Several isothermal containers are currently known. Isothermal containers allow their contents to be kept at a certain desired temperature, in order to keep it at a controlled temperature during transport or storage.

US 2002/0050147 discloses an isothermal container with a double plastic wall with heating or cooling elements inside. This double wall that contains the heating or cooling elements defines a volume that is used as a container. The container will hold at a certain temperature depending on the content. Thanks to this type of container, the objects are not in direct contact with the heating or cooling elements.

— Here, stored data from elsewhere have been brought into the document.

Within r2SCAN+rVV10, SiH3(NMe2) adsorbed on bare Pd(111) (coverage 0.95 per nm², reacted: split into SiC2H7N (on Pd) and 2 × H (on Pd), 2 Si-H bonds opened) is found to have a nonlocal dispersion term of the adsorption energy of -0.48 eV.

SnI4/Cu(111), clean surface (coverage 1.14 per nm², reacted: split into SnI2 (on Cu) and 2 × I (on Cu), 2 I-Sn bonds opened) was studied in r2SCAN+rVV10, where its nonlocal dispersion term of the adsorption energy equals -1.18 eV.

Within r2SCAN+rVV10, trimethylindium (TMIn) adsorbed on a bare Rh(111) slab (coverage 1.01 per nm², reacted: split into InCH3 (on Rh) and 2 × CH3 (on Rh), 2 In-C bonds opened) is found to have a nonlocal dispersion term of the adsorption energy of -0.73 eV.

Zr(NMe2)4 adsorbed on bare rutile SnO2(110) (molecularly adsorbed at 0.78 per nm²) was studied in r2SCAN+rVV10 (remark: the gap nearly closes, so it's sensitive to the cell and method), where its nonlocal dispersion term of the adsorption energy equals -1.24 eV.

Within r2SCAN+rVV10, HCl over fluorinated m-ZrO2(001) (7.5 F_br per nm²) (coverage 0.93 per nm², reacted: split into Cl (on Zr) and H (on O), 1 Cl-H bond opened) is found to have a nonlocal dispersion term of the adsorption energy of -0.18 eV.

Within r2SCAN+rVV10, Si2H6/Ti(0001), clean surface (coverage 0.84 per nm², reacted: split into Si2H2 (on Ti) and 4 × H (on Ti), 4 Si-H bonds opened) (remark: the slab's magnetism is unchecked; the slab's magnetism is probably much exaggerated) is found to have a nonlocal dispersion term of the adsorption energy of -0.42 eV.

Within r2SCAN+rVV10, atomic F adsorbed on hydroxylated MgO(111), with 13.1 bridging OH per nm² (coverage of 1.09 nm⁻²) (remark: a self-trapped state could be lower; the gap nearly closes, so it's sensitive to the cell and method; at best metastable, as a reacted form is lower in r2SCAN+rVV10) is found to have a nonlocal dispersion term of the adsorption energy of -0.05 eV, a zero-point energy change on adsorption of 0.04 eV and a highest harmonic wavenumber of the adsorbate of 302 cm-1.

ZnMe2 adsorbed on Ir(111), with a quarter layer of O in fcc hollows (2×2) (coverage 0.98 per nm², reacted: split into ZnCH3 (on Ir) and CH3 (on Ir), 1 Zn-C bond opened) was studied in r2SCAN+rVV10, where its nonlocal dispersion term of the adsorption energy equals -0.49 eV.

Within r2SCAN+rVV10, AsH3 adsorbed on bare θ-TaN(0001), ending in Ta (coverage 1.12 per nm², reacted: split into AsH (on Ta) and 2 × H (on Ta), 2 As-H bonds opened) (remark: the surface is metastable, as it has a lower form) is found to have a nonlocal dispersion term of the adsorption energy of -0.32 eV.

HCl adsorbed on GaAs(110), with one OH on each top Ga and one H on each top As (coverage 0.74 per nm², reacted: split into Cl (on Ga) and OH2 (with OH from the surface, unbound), 1 Cl-H bond opened) was studied in r2SCAN+rVV10 (remark: the surface is metastable, as it has a lower form), where its nonlocal dispersion term of the adsorption energy equals -0.14 eV.

HCl adsorbate on the clean (110) face of rutile-structured GeO2 (coverage 0.93 per nm², reacted: split into Cl (on Ge) and H (on O), 1 Cl-H bond opened) was studied in r2SCAN+rVV10, where its nonlocal dispersion term of the adsorption energy equals -0.21 eV.

O atom adsorbed on bare Cu2O(111) (coverage of 0.81 nm⁻²) was studied in r2SCAN+rVV10 (remark: the gap nearly closes, so it's sensitive to the cell and method; the surface is metastable, as it has a lower form; a bond of the surface opens), where its nonlocal dispersion term of the adsorption energy equals -0.01 eV, its zero-point energy change on adsorption equals 0.09 eV and its highest harmonic wavenumber of the adsorbate equals 628 cm-1.

Within r2SCAN+rVV10, hexafluorobutadiene adsorbed on bare bixbyite In2O3(111) (molecularly adsorbed at 0.56 per nm²) (remark: electrons probably enter the slab's conduction band, so it's sensitive to the cell and method; a lower structure may have been missed; a bond of the surface opens) is found to have a nonlocal dispersion term of the adsorption energy of -0.52 eV.

Within r2SCAN+rVV10, SiH3(NEt2) adsorbed on bare Ru(0001) (coverage 0.99 per nm², reacted: split into SiC4H10N (on Ru) and 3 × H (on Ru), 2 Si-H and 1 C-H bonds opened) is found to have a nonlocal dispersion term of the adsorption energy of -0.87 eV.

SF6 adsorbed on bare TiN(100) (coverage 0.86 per nm², reacted: split into SF2 (unbound) and 4 × F (on Ti), 4 S-F bonds opened) was studied in r2SCAN+rVV10, where its nonlocal dispersion term of the adsorption energy equals -0.21 eV.

HF adsorbed on bare β-Si3N4(0001) (coverage 0.67 per nm², reacted: split into F (on Si) and H (on N), 1 F-H bond opened) was studied in r2SCAN+rVV10 (remark: the surface is metastable, as it has a lower form), where its nonlocal dispersion term of the adsorption energy equals -0.08 eV.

In the prior art container, the inner walls of the double wall are plastic and are less insulating than the outer walls, so that the heat flow is transmitted to the container and not to the outside. The problem is that the temperature of the cooling or heating elements is quickly transmitted to the container through the plastic walls, which can create a thermal shock in the contained objects. This thermal shock is a problem for foods, for example, for which sudden changes in temperature are not recommended. In addition, when the cooling elements transmit their temperature to the container and are heated, condensation is created and moisture is deposited on the plastic walls.

CH 147246 A discloses a heat insulating container with walls made of several layers of cork, with air spaces between the layers of cork filled with raw cork granules.

Summary of the invention

An object of the invention is, firstly, to provide a method of manufacturing a diffuser plate for an isothermal container, making it possible to avoid thermal shocks by ensuring that the temperature diffuses through the plate over time.

To this end, the invention relates to a method of manufacturing a diffusing cork plate for isothermal containers. Considering a cork board of initial density, it is compressed to increase the density laterally, to form crusty outer skins with greater diffusion than the initial one and thus control the diffusion of the compressed plate.

Thanks to the process of the invention, a diffusing cork plate is obtained with its outer skins of higher density than the inner part, which confers a diffusing property to the outer surfaces and an insulating property to the inner part of the plate. This conformation of the plate thus allows it to have a diffusing and insulating power at the same time, thanks to the diffusing power of the external crusts and the insulating power of the internal alveolar part. The result is that the plate thus obtained offers a control of the diffusion of the temperature through it. In addition, the external crusts provide rigidity to the plate, allowing it to be precisely machined and assembled to keep it in the container. This rigidity provided by the crusts is essential, otherwise the plates would have to be much thicker and the useful volume of the container would be greatly reduced.

The invention also relates to a diffusing cork plate for an isothermal container made according to the manufacturing process of the invention.

The invention also proposes a type of isothermal container that comprises walls, said walls comprise an outer cork plate and an inner cork plate, with an intermediate space arranged to receive a heat source, the walls are arranged to receive the content, characterized wherein said inner plate is a diffusing cork plate made according to said manufacturing process.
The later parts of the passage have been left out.